I jokingly borrowed an old Chevy Chase line in a recent interaction with a group of new managers, telling them, “It was probably your understanding that there would be no math in this session.” I then promised that the basic math of management success isn’t very complicated.

When we enter an organization in a nonmanagerial role, we are responsible for ourselves. Our personal success is tied to our individual results, whatever that job may be.

If it is a sales position, success is mostly tied to production. If it is a service position, success may be tied to customer reviews. If it is a back office or support position, maybe it is tied to successful audits or some other metric.

Whatever the expectations, we are individually responsible for our results. We add up our own pluses and minuses and hope we are in the positive column. It’s pretty simple.

Once we are given management responsibilities, the math changes slightly.

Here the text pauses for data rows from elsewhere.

Formula & Space group & Theory & Formation energy [eV/atom] & experimental value \\
\hline
Zr3WN6 & Ia-3 & DFT-r2SCAN & -1.39 & - \\
Sn4SiSe6 & Cc & r²SCAN+rVV10 & -0.37 & - \\
BiInTe2 & R-3m & DFT-HSE06 & -0.28 & - \\
ZrAgZn & P63/mmc & DFT-r2SCAN & -0.19 & - \\
Mo2CrIr5 & Amm2 & DFT-r2SCAN & -0.29 & - \\
CsHg3Bi & Cmcm & r²SCAN+rVV10 & -0.25 & - \\
KZnSb & P63/mmc & DFT-r2SCAN & -0.52 & - \\
B2 silver fluoride & - & PBE0 & -1.03 & AgF (rock salt (B1), Fm-3m): formation enthalpy -204.6 kJ/mol (298.15 K) \\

Simulation summary

We ran rev-vdW-DF2 on Sn2ZrF8 (C2/m) and found that its mean distance from Sn to its nearest neighbour is 2.167 Å.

Computed values

crystal & system & method & remark & ⁶⁷Zn quadrupolar coupling constant C_Q [MHz] \\
\hline
amorphous InGaZnO4 (cooled at 3 K/ps) & Zn atom (bonded to 4 O at 1.86 to 2.08 Å), defect-free, quenched sample 3 & HSE06 on r²SCAN geometries & such values missed their lab check; a learned potential made the glass; the sign means little, as η is near 1 & 32.2 \\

ordered Ga0.75Al0.25N [R3m, #160]
functional: r2SCAN
formation energy: -0.88 eV/atom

Our personal success becomes the cumulative success or failure of the people we manage.
But it’s still basic math, and it doesn’t really change whether you manage two people or 2,000.

Of course, none of us can personally manage hundreds (or thousands) of people. The higher up the org chart we get, the more we manage people, who manage people, who manage people, and so on.

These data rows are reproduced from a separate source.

DFT results

According to r²SCAN, the (401) surface of V3W4Mo4 (space group C2/m) has an E_vac − EF of 3.94 eV.
According to r²SCAN, orthorhombic Li2Pd5Si (space group No. 55) has a volumetric mass density of 8.83 g/cm^3, an energy above the lowest-energy combination of other phases of -52 meV atom⁻¹, an atomisation energy per atom of 4.12 eV atom⁻¹ and a DOS at the Fermi level of 0.30 per eV per atom.
At the r2SCAN+D4 level, rhombohedral As8Se3 (space group No. 166) shows an incompressibility of 38 GPa.
At the r2SCAN+rVV10 level, rhombohedral Ce2FeRu3 (01-15) (space group No. 166) shows an E_vac − EF of 3.44 eV.
According to r²SCAN, the (0001) surface of LaCo3Ga2 (space group P6/mmm) has a surface energy of 1.56 J m⁻².
At the r2SCAN+rVV10 level, rhombohedral YBi3O6 (space group No. 148) shows a net magnetic moment μ of 0.00 μB/atom.
At the r²SCAN level, Ca5Au3 (space group I4/mcm) shows a net magnetic moment μ of 0.00 μB/atom.
According to r2SCAN, against HSE06's band edges, Sc-site vanadium in orthorhombic scandium sesquisulfide (Sc2S3) (space group No. 70) has a donor depth below Ec of 1.43 eV, an energy of the defect's acceptor level (E_VBM = 0) of 1.39 eV, a distance of the deepest charge transition level from the closer band edge of 0.61 eV, a photon energy ħω_max at the maximum of the defect emission band of 1.03 eV and a classical capture barrier of 0.75 eV.
At the RPBE level, Chevrel-phase Mo3Se4 (10-11) shows an Ead of O using RPBE of 0.48 eV, a ΔE_ads(CO) at the RPBE level of -1.12 eV and a RPBE adsorption energy of O relative to that of CO of 1.60 eV.
At the r²SCAN level, B1 magnesia shows a net magnetic moment μ of 0.00 μB/atom.
Experimentally, MgTe (P63mc) has a volume of 33.00 Å³/atom (diffraction). According to r2SCAN+rVV10, zinc-blende magnesium telluride has an average volume per atom of 33.4 Å³/atom.
According to r²SCAN, CaBeSi2N4 (space group I-4) has an enthalpy of formation of -1.15 eV atom⁻¹.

When sharing those thoughts, I realize that many new managers are still getting their heads around leading small teams. The idea of managing very large, multilayered teams is not something they feel ready to consider.

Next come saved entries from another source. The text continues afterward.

Calculated properties

Compound, Symmetry, System, Theory, Result
ScZrP2, "R-3m, #166", +1.2% strain applied along the [0001] axis, PET-MAD-S 1.6 (machine-learned potential), strain energy Es 0.874 meV per atom; uniaxial stress σ (positive in tension) 1.299 GPa
CdHgS2, Pna21, "+1.5% biaxial strain in the (001) plane, other dimensions held", GGA-PBEsol, strain energy Es 4.653 meV per atom; mean in-plane normal stress in the tension-positive convention 1.928 GPa
Pb2CdSSe2, "I4mm, #107", (001) in-plane biaxial strain of -0.8%, PET-MAD-S 1.6 (machine-learned potential), strain energy Es 1.242 meV per atom; mean in-plane normal stress in the tension-positive convention -0.957 GPa
Ti2CdI4, "C2/m, #12", (001) in-plane biaxial strain of +1.6%, GGA-PBEsol, strain energy Es 1.337 meV per atom; mean in-plane normal stress in the tension-positive convention 0.622 GPa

My point to them, however, is that the skills and mindsets they develop in leading a small team are much of the same they will need if and when they get larger opportunities. The way to get those larger opportunities is to be as exceptional as possible leading the teams they have now.

Beyond that, most successful leaders seem to understand something that others do not about org charts — they realize the difference between “reporting to” and “working for.”

The people’s names in the boxes beneath you on the org chart may report to you. But ultimately you work for them. You cannot succeed if they do not succeed.

I have long joked with banker groups that too many front-line employees seem to look at customers as part of the drudgery of their jobs, instead of the very folks who are funding their jobs. To be clear, everyone on the org chart works for those folks known as customers.

That said, there is no such thing as a successful manager at any level with “direct reports” who are failing in their jobs. Your personal success is tied directly to the personal success of the folks who report to you.

While that seems like a rather simple concept, I regularly see examples of folk — both managers and the folks they manage — not seeming to get it. Too often, there seems to be an unnecessarily cynical dynamic between the folks charged with improving performance and those ostensibly being coached.

The first bank president I worked for was not known for being the most gregarious fellow in the room. His feedback style would best be described as blunt. His comments were usually accurate, but did not exactly sound like a Tony Robbins speech.

Yet his people followed him willingly because he always communicated two things both in group settings and in one-on-one chats.

First, he regularly told us he wanted us to succeed. As basic as that sounds, it is a powerful message. People are willing to take uncomfortable feedback and coaching when they sense the person giving it sincerely wants them to succeed.

Second, he always ended conversations by asking if there was anything we needed from him, or anything he could help us with. That habit reminded us that leaders aren’t clairvoyant. We needed to take responsibility for asking questions and advocating for ourselves, as well as the people who report to us.

Our teams succeed when our individuals succeed. Folks have jobs of differing challenges and responsibilities, but there are no unimportant people or positions in our organizations.

I remind new managers that there are days in which the need to listen to, coach, provide positive feedback, and/or take corrective action with team members will feel like the hardest part of their days. On some days, it may actually be.

But it may well be the most important thing they do for their own success — and the bank’s.